Saturday, February 26, 2011

Echoes From
BY JOHNNY DAYANG

Don Quixote de la Chine

Talk usually veers toward sympathy for OFWs whenever we learn of their travails and sorrows abroad. It wasn't that long ago when public anger reached fever pitch after Singaporean authorities hanged Flor Contemplacion in 1995 for two counts of murder.
But in the case of the three Filipinos originally sentenced to die in China this week, public sympathy and support seem fickle and, in some instances, lacking.
In the coffee shop I frequent, I even overheard two kababayans saying: "Of course, Chinese authorities will hang these Pinoys from the treetops for their audacity to bring illegal drugs to a communist country like China!”
I guess this is the difference between Flor Contemplacion and the OFWs convicted of drug trafficking: While the public is conversant with the harsh treatment suffered by Filipina maids from their abusive employers (hence the outpouring of support for Flor), Filipinos are also very aware of the illegal drug trade and the ills it foists on society.
Thus, to be caught taking or pushing drugs is to become a pariah in the eyes of many Filipinos. Not even pleas that, “poverty led these OFWs to do it,” will change this view.

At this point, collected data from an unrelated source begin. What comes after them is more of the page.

Calculated properties

Cd2MgS2Te in P3m1, neutral Cd vacancy defect (next to 4 S), periodic cell with 24 atoms by DFT-HSE06 => calculated width of the largest electronic gap close to E_F 1.872 eV, calculated HOMO-LUMO gap 0.000 eV
ordered Mg0.25Cd0.75S0.75Se0.25 in Pm by DFT-r2SCAN => lattice parameter a 6.773 Å, b 4.169 Å, c-axis lattice parameter 7.225 Å
(001) MoRhTi3 surface in Cmcm, 6.6 Å thick film by HSE12s => calculated VBM–CBM gap 0.0 eV
(0001) Ca2RuZn6 surface in P-3m1, 17.4 Å thick film by PET-OMAD-S (machine-learned potential) => surface energy γ 0.9 J/m^2
CrSe6Ta2 in C2/m, 2D slab, 2L by DFT (LDA) => total magnetic moment per atom 0.3 μB/atom
(010) La2RhSn4 surface in Amm2, 11.5 Å thick film by DFT-r2SCAN => E_vac − E_F 3.7 eV
(010) CuGa3In surface in P21/m, 5.8 Å thick film by HSEsol => electronic DOS in a window of about ±0.2 eV centered on the Fermi energy 0.320 states/eV per atom
RhPtGa4 in P4/mmm, Pb substituting for Ga, 1 in 16 by DFT (LDA) (remark: doubtful: it includes the strain energy of another functional's geometry) => substitution energy 1.2 eV
(11-20) BrCsO3 surface in R3m, 6.4 Å thick film by r²SCAN+D4 => ionization potential 6.7 eV
GeHf2O8Ti in Cmmm, Si atom occupying a Ge lattice site, substitution level 1/4 by DFT-HSE06 => calculated width of the largest electronic gap close to E_F 3.422 eV, calculated HOMO-LUMO gap 3.422 eV
copper(II) orthovanadate in P21/c by HISS (remark: not the ground state; doubtful) => calculated width of the largest electronic gap close to E_F 3.570 eV; vs experiment: Cu3V2O8 (phase not stated): band gap 2.28 eV (hydrothermal sample, PVP-assisted)
Al4Ba2Ga3Zn in C222 by DFT-PBEsol => electronic DOS in a window of about ±0.4 eV centered on the Fermi energy 0.298 states/eV per atom
K2Se4SnTh in P2/m, neutral Th-on-K antisite defect (site 2 of 2), relative to the pure elements, supercell of 32 atoms by DFT-HSE06 (remark: doubtful: it includes the strain energy of another functional's geometry) => energy of formation 2.5 eV
Ti5ZnAl2 in C2/m, Sn substituting for Al, 1 in 8 by DFT-r2SCAN => electronic DOS in a window of about ±0.4 eV centered on the Fermi energy 0.954 states/eV per atom
Ge3Pb in I-42d by DFT-r2SCAN => average volume per atom 27 Å3/atom
ordered BiSbAs0.5P1.5 in Cm by DFT-HSE06 (remark: doubtful: it includes the strain energy of another functional's geometry) => mixing enthalpy with respect to Pm BiSbAs2 and Pm BiSbP2 -0.124 meV/atom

And this tepid sympathy for the three, as well as for some 75 other Filipinos facing the death penalty in China for “smuggling large amounts of drugs” has placed my friend, Vice-President Jejomar Binay in a quandary.
Binay had to go to China, plead for the lives of Ramon Credo, Sally Villanueva, and Elizabeth Batain before a government still reeling from our mishandling of a hostage rescue that led to the deaths of Hong Kong-based Chinese nationals, and come back to a Filipino citizenry with mixed feelings about government’s handling of the matter.

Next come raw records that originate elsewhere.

InBN2 (space group I-42d) by LAK → effective mass of electrons 0.33 m0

{"compound": "decomposition of adsorbed Ir(acac)2 to adsorbed Ir(CH3C(O)CC(CH3)O)(acac) and adsorbed atomic hydrogen on Ir(111)", "system": "acac: acetylacetonate", "method": "harmonic transition-state theory on optB88-vdW//rev-vdW-DF2", "remark": "the same calculation in rev-vdW-DF2 missed its lab check on barriers", "decadic logarithm of the forward rate coefficient in s⁻¹ at 200 °C": 5.0, "decadic logarithm of the forward rate coefficient in s⁻¹ at 300 °C": 6.2, "decadic logarithm of the forward rate coefficient in s⁻¹ at 400 °C": 7.1, "log10 of the backward rate constant in site⁻¹ s⁻¹ at 300 °C and unit coverages": 0.7}
{"compound": "amorphous TiO2 surface with an OH density of 4.1 nm⁻²", "system": "reaction MoCl5 → MoCl4* + Cl* at a full inhibitor layer of butylphosphonic acid (bound by BuPO3H2 + OH* → PC4H10O3* + H2O; 3.4 per nm²), 1.46 nm² slab cell, gas phase at 10 Pa", "method": "transition-state theory on r2SCAN+rVV10", "remark": "not checked against measurements; a higher saddle may lie on the way; a product has no bond to the surface, and might desorb; a surface atom is drawn up, over an unknown barrier; an unconfirmed saddle; one patch of a glass that a learned potential made; the product can fall back, so it assumes a further step that takes 1 s; with estimated vibrations", "log10 of the net rate per site in s⁻¹ at 250 °C, ignoring competing reactions": -8.4, "log10 of the net rate per site in s⁻¹ at 400 °C, ignoring competing reactions": -7.5, "log10 of the net rate per site in s⁻¹ at 550 °C, ignoring competing reactions": -8.5}
{"compound": "the reaction Ru(C2H5)Cp(CO)2* → Ru(CH3CH)Cp(CO)2* + H* on Ru(0001) precovered with 1.3 (Cp) per nm²", "system": "1.59 nm² cell", "method": "harmonic transition-state theory on r2SCAN+rVV10//rev-vdW-DF2", "remark": "the same calculation in rev-vdW-DF2 missed its lab check on clean surfaces' barriers; may be too fast, as any rise to the separated fragments isn't counted", "decadic logarithm of the forward rate coefficient in s⁻¹ at 200 °C": 11.3, "decadic logarithm of the forward rate coefficient in s⁻¹ at 300 °C": 11.6, "decadic logarithm of the forward rate coefficient in s⁻¹ at 400 °C": 11.8, "log10(reaction probability per collision from the gas) at 300 °C, site blocking by the layer ignored": 0.0}
{"compound": "monoclinic HfO2", "space_group": "No. 14", "system": "Ru replacing Hf (Ru_Hf), charge +1, spin 3/2, about C1 symmetry, nucleus: Hf with 7 O at 2.03 to 2.22 Å, 3.18 Å from the atom with the most spin", "method": "PBEsol on HSE06 geometries", "local spin population from Voronoi analysis [electrons]": 0.005}
{"compound": "a-In2O3", "system": "O atom (bonded to 3 In at 2.10 to 2.19 Å), no defects, quench #4", "method": "LAK on r2SCAN geometries", "remark": "such values missed their lab check; a learned potential made the glass", "C_Q(¹⁷O) [MHz]": 4.26}
{"compound": "bare W(110) surface", "system": "Mo atom (bonded to 6 F) of intact adsorbed MoF6, adsorption density 0.88 nm⁻²", "method": "RPBE ΔSCF on r2SCAN+rVV10 geometries", "remark": "not checked against measurements; partly dissociated, with a bond stretched by over 18%; at best metastable, as a reacted form is lower; about the mean of a spin-split line; less sure for a transition metal in a compound", "XPS chemical shift of Mo 3d5/2 vs. Mo bonded to 6 F in MoF6(g) (adsorbate-free surface work function added) [eV]": -8.58}
{"compound": "interstitial H in a non-crystalline In-Ga-Zn mixed oxide (In:Ga:Zn = 2:1:1 by moles of metal)", "system": "sample-averaged", "method": "HISS", "remark": "a learned potential made the glass; not checked against measurements", "E_CBM − ε(+1/-1) for the lowest-energy site at each q (hydride only at q = -1) [eV]": -0.67}
{"compound": "ZrO2:Sr (Pca2₁, 3.12% cation-site substitution, 1.56% of O sites vacant for charge balance)", "system": "(111) growth plane, -1% biaxial strain, disorder represented by a single quasi-random Zr31SrO63 supercell", "method": "r²SCAN", "remark": "not checked against measurements", "unit-cell edge length a [Å]": 5.273, "unit-cell edge b [Å]": 5.059, "c-axis lattice parameter [Å]": 5.104}
{"compound": "decomposition of chemisorbed or physisorbed HCHO to surface-bound HCO and H on Al/Ni-terminated NiAl(110)", "method": "harmonic transition-state theory on r2SCAN+rVV10//rev-vdW-DF2", "remark": "the same calculation in rev-vdW-DF2 missed its lab check on barriers", "decadic logarithm of the forward rate coefficient in s⁻¹ at 200 °C": 7.5, "decadic logarithm of the forward rate coefficient in s⁻¹ at 300 °C": 8.5, "decadic logarithm of the forward rate coefficient in s⁻¹ at 400 °C": 9.3, "log10 of the backward rate constant in site⁻¹ s⁻¹ at 300 °C and unit coverages": 8.0, "log₁₀ of the surface reaction probability per collision from the gas phase at 300 °C": 0.0}
{"compound": "gas-phase negative-ion formation process TiH + e⁻ → H + Ti⁻", "method": "ωB97M-V//ωB97X-D3(BJ)", "remark": "not checked against measurements", "Eth (thermochemical, 0 K) [eV]": 2.21}
{"compound": "amorphous SiO2 surface with an OH density of 4.1 nm⁻²", "system": "reaction Mo(CO)6 → Mo(CO)5* + CO at a full inhibitor layer of butyltrihydroxysilane (bound by Si(nBu)(OH)3 + H* → SiC4H11O2* + H2O; 2.8 per nm²), 1.45 nm² slab cell, gas phase at 10 Pa", "method": "transition-state theory on HSE06-D3(BJ)//r2SCAN+rVV10", "remark": "not checked against measurements; from a constrained structure, not a true saddle; one patch of a glass that a learned potential made; the slab has a lower form; with estimated vibrations", "log10 of the net rate per site in s⁻¹ at 150 °C, ignoring competing reactions": -17.0, "log10 of the net rate per site in s⁻¹ at 250 °C, ignoring competing reactions": -13.5, "log10 of the net rate per site in s⁻¹ at 350 °C, ignoring competing reactions": -11.1}
{"compound": "amorphous SiO2 with one OH group to six Si (modelled as Si36O75H6)", "system": "one CO molecule, at one cell's bottleneck, in a ring of 6 Si and 6 O atoms, centred 1.93 Å from the nearest atom of the undisturbed glass, closest contact C to O 2.47 Å", "method": "r2SCAN on r2SCAN+rVV10 geometries", "remark": "not checked against measurements; the glass is a bond-switching model", "percolation barrier for permeation through the glass, measured from the free gas [eV]": 1.60, "overall diffusion barrier along the optimal minimum-energy path (MEP) through the glass, referenced to the lowest-energy site [eV]": 1.71}
{"compound": "gas-phase reaction Ba(NEt2)2 → Ba(NHEt)(NEt2) + C2H4", "method": "ωB97M(2)//PBE0-D3(BJ)", "remark": "not checked against measurements", "molar enthalpy of reaction, Δ_rH_m, at 298 K [kJ mol⁻¹]": 82.2}
{"compound": "hydroxylated monoclinic ZrO2(-111), with 4.5 bridging OH per nm², carrying the product of O-H* + RuCp2 → O-Ru(C5H5)* + CpH", "system": "reaction Ru(C5H5)* + H2 → RuH(C5H5)* + H* (with that H on an atom that held the fragment), 1.33 nm² cell", "method": "rev-vdW-DF2//r2SCAN+rVV10", "remark": "not checked against measurements; the precursor's own reaction is doubtful", "energy change of reaction from isolated reactants to adsorbed products [eV]": -0.45}
{"compound": "surface reaction Al(C2H5)3(ads) + IrF6(ads) → Al(C2H5)3F(ads) + IrF5(ads) on Al/Ir-terminated IrAl(110)", "method": "optB88-vdW//rev-vdW-DF2", "remark": "the same calculation in rev-vdW-DF2 missed its lab check; a bond is so stretched that an adsorbate may be little more than its pieces; the surface itself rearranges; the barrier may be far too high, as the path may not begin at the reactant's lowest pose; only an estimate, as no saddle converged", "ΔE‡ from the separately adsorbed reactants [eV]": 0.96}
{"compound": "gaseous MoCpH(CO)", "system": "name: carbonyl(cyclopentadienyl)hydridomolybdenum", "method": "ωB97M-V//ωB97X-D3(BJ)", "remark": "a ground state's spin is unsure", "Mo 4d component of the MO hosting the attached electron after geometry relaxation of the anion [%]": 66, "C 2p component of the MO hosting the attached electron after geometry relaxation of the anion [%]": 17, "O 2p component of the MO hosting the attached electron after geometry relaxation of the anion [%]": 13, "root-mean-square (RMS) radius of the orbital occupied by the extra electron in the geometry-optimized anion [Å]": 1.7}
{"compound": "H-capped InP(001)-2×2", "system": "neutral S atom on P's site, each dimer carrying one hydrogen atom, supercell area 1.39 nm²", "method": "r2SCAN+rVV10", "remark": "this method missed its lab check; includes a rearrangement of the surface", "segregation energy from the ninth atomic layer to the top atomic layer (a covered site) (negative if favourable) [eV]": -0.16, "segregation energy from the ninth atomic layer to the top atomic layer (a threefold site next to one anion) (negative if favourable) [eV]": -0.41}
{"compound": "isolated Ge⁰–As⁰ atom pair", "system": "lowest electronic state found, head-on collision, vs. center-of-mass energy", "method": "scalar-relativistic r2SCAN", "remark": "not checked against measurements", "minimum approach distance at an energy of 1000 eV [Å]": 0.588, "minimum approach distance at an energy of 3000 eV [Å]": 0.4095}
{"compound": "interstitial O in the Rh(100) subsurface", "system": "10.4 O/nm² adlayer (6 per cell), weakest-bound atom placed in its most stable position at most 2.15 Å beneath the surface, all others adsorbed", "method": "rev-vdW-DF2", "remark": "the layer reconstructs the surface, and other reconstructions may be lower", "maximum host displacement Δr_max due to all O atoms in the cell [Å]": 1.54, "host deformation energy E_def (per cell, all O atoms combined) [eV]": 2.53}
{"compound": "a single Co adatom on 4H-SiC(0001), with one H on each top Si atom", "method": "r2SCAN+rVV10", "closest H separation at the diffusion saddle point (lowest-barrier hop) [Å]": 1.67, "hTS of the easiest hop (zero at the clean surface's outermost atom) [Å]": 0.18, "Bader charge at the saddle point for the most favorable hop [e]": 0.12, "magnitude of the adatom's Hirshfeld magnetic moment (spin only) at the easiest hop's transition state [μB]": 1.15}
{"compound": "isolated Cu⁰–Os⁰ atom pair", "system": "lowest electronic state found, head-on collision, vs. center-of-mass energy", "method": "scalar-relativistic r2SCAN", "remark": "not checked against measurements; lacks spin-orbit coupling, which matters here", "minimum approach distance at an energy of 1 eV [Å]": 1.805, "minimum approach distance at an energy of 3 eV [Å]": 1.714, "minimum approach distance at an energy of 10 eV [Å]": 1.543, "minimum approach distance at an energy of 30 eV [Å]": 1.331, "minimum approach distance at an energy of 100 eV [Å]": 1.084}
{"compound": "cubic Al", "space_group": "No. 225", "system": "unsupported (111) film with a thickness of 1.15 nm, made, number of atomic layers: 5, T: 300 K, transport axis: [1-21]", "method": "PBEsol on rescaled r2SCAN geometries", "remark": "not checked against measurements", "ballistic electrical conductance per unit width with a rigid -0.2 eV shift of the Fermi level [G₀/nm]": 21.0, "ballistic electrical conductance per unit width with a rigid -0.1 eV shift of the Fermi level [G₀/nm]": 21.1, "ballistic electrical conductance per unit width with a rigid +0.1 eV shift of the Fermi level [G₀/nm]": 21.1, "ballistic electrical conductance per unit width with a rigid +0.2 eV shift of the Fermi level [G₀/nm]": 21.5}
{"compound": "amorphous Si3N4 with 4.3 NH2 and 4.3 NH per nm²", "system": "reaction SiH2I2 → SiH2I* + I*, 1.16 nm² cell, gas at 10 Pa", "method": "transition-state theory on ωB97M-V//r2SCAN+rVV10", "remark": "r2SCAN+rVV10 missed its lab check on sticking probabilities; its edge-sharing tetrahedra may be unusually reactive; one patch of a glass that a learned potential made; the adsorbed molecule has a nearly broken bond; the product can fall back, so it assumes a further step that takes 1 s; the slab has a lower form; with estimated vibrations", "log10 of the net rate per site in s⁻¹ at 150 °C, ignoring competing reactions": -3.4, "log10 of the net rate per site in s⁻¹ at 250 °C, ignoring competing reactions": -5.7, "log10 of the net rate per site in s⁻¹ at 350 °C, ignoring competing reactions": -7.2, "log10 of the net rate per site in s⁻¹ at 450 °C, ignoring competing reactions": -8.3}
{"compound": "a-InGaZnO4", "system": "O atom (neighbours Ga at 2.04 Å (which has 5 O), In at 2.05 Å (5 O), In at 2.18 Å (6 O); 2.61 Å from the defect) at interstitial H (charge -1; as H on metal; nearest metals Zn at 1.7 Å, Zn at 1.7 Å, In at 2.6 Å, Ga at 3.3 Å and Zn at 3.3 Å)", "method": "LAK on r2SCAN geometries", "remark": "such values missed their lab check; a learned potential made the glass; usually not the lowest form at this charge", "C_Q(¹⁷O) [MHz]": -4.54, "ηQ": 0.63}
{"compound": "Si2Cl6* on Co/Si-terminated CoSi2(110)", "method": "detailed balance with unit sticking on rev-vdW-DF2", "remark": "this method missed its lab check on binding energies", "log10 k_des (s⁻¹) at 200 °C": 11.5, "log10 k_des (s⁻¹) at 300 °C": 12.4, "log10 k_des (s⁻¹) at 400 °C": 12.9}
{"compound": "decomposition of chemisorbed or physisorbed CH2NH to surface-bound CH2N and H on Ni/Si-terminated NiSi(111)", "method": "RPBE//rev-vdW-DF2", "activation energy from the adsorbed reactant [eV]": 1.51, "apparent activation energy relative to the gas-phase reactant [eV]": -0.19}
{"compound": "tetragonal Co1 Nb4 Si1", "space_group": "No. 124", "system": "structure optimized with r2SCAN", "method": "HSE", "Sharvin conductance per unit area through the (001) plane [×10¹⁵ S/m²]": 0.467, "Sharvin conductance per unit area through the (100) plane [×10¹⁵ S/m²]": 0.403, "Sharvin conductance per unit area through the (110) plane [×10¹⁵ S/m²]": 0.411, "Sharvin conductance per unit area through the (101) plane [×10¹⁵ S/m²]": 0.449, "Sharvin conductance per unit area through the (111) plane [×10¹⁵ S/m²]": 0.443}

Such an impossible task, a virtual “Don Quixote de la Chine” – this is what Binay did for those three OFWs.
And now, we hear critics saying the “stay in execution” that Binay wangled from the Chinese government is not at all acceptable.
C’mon guys, give my friend a break. A reprieve, coming so close to Judgment Day, maybe Binay’s “Don Quixote de la Chine” may have a Part 2, one wherein they get to commute death to life.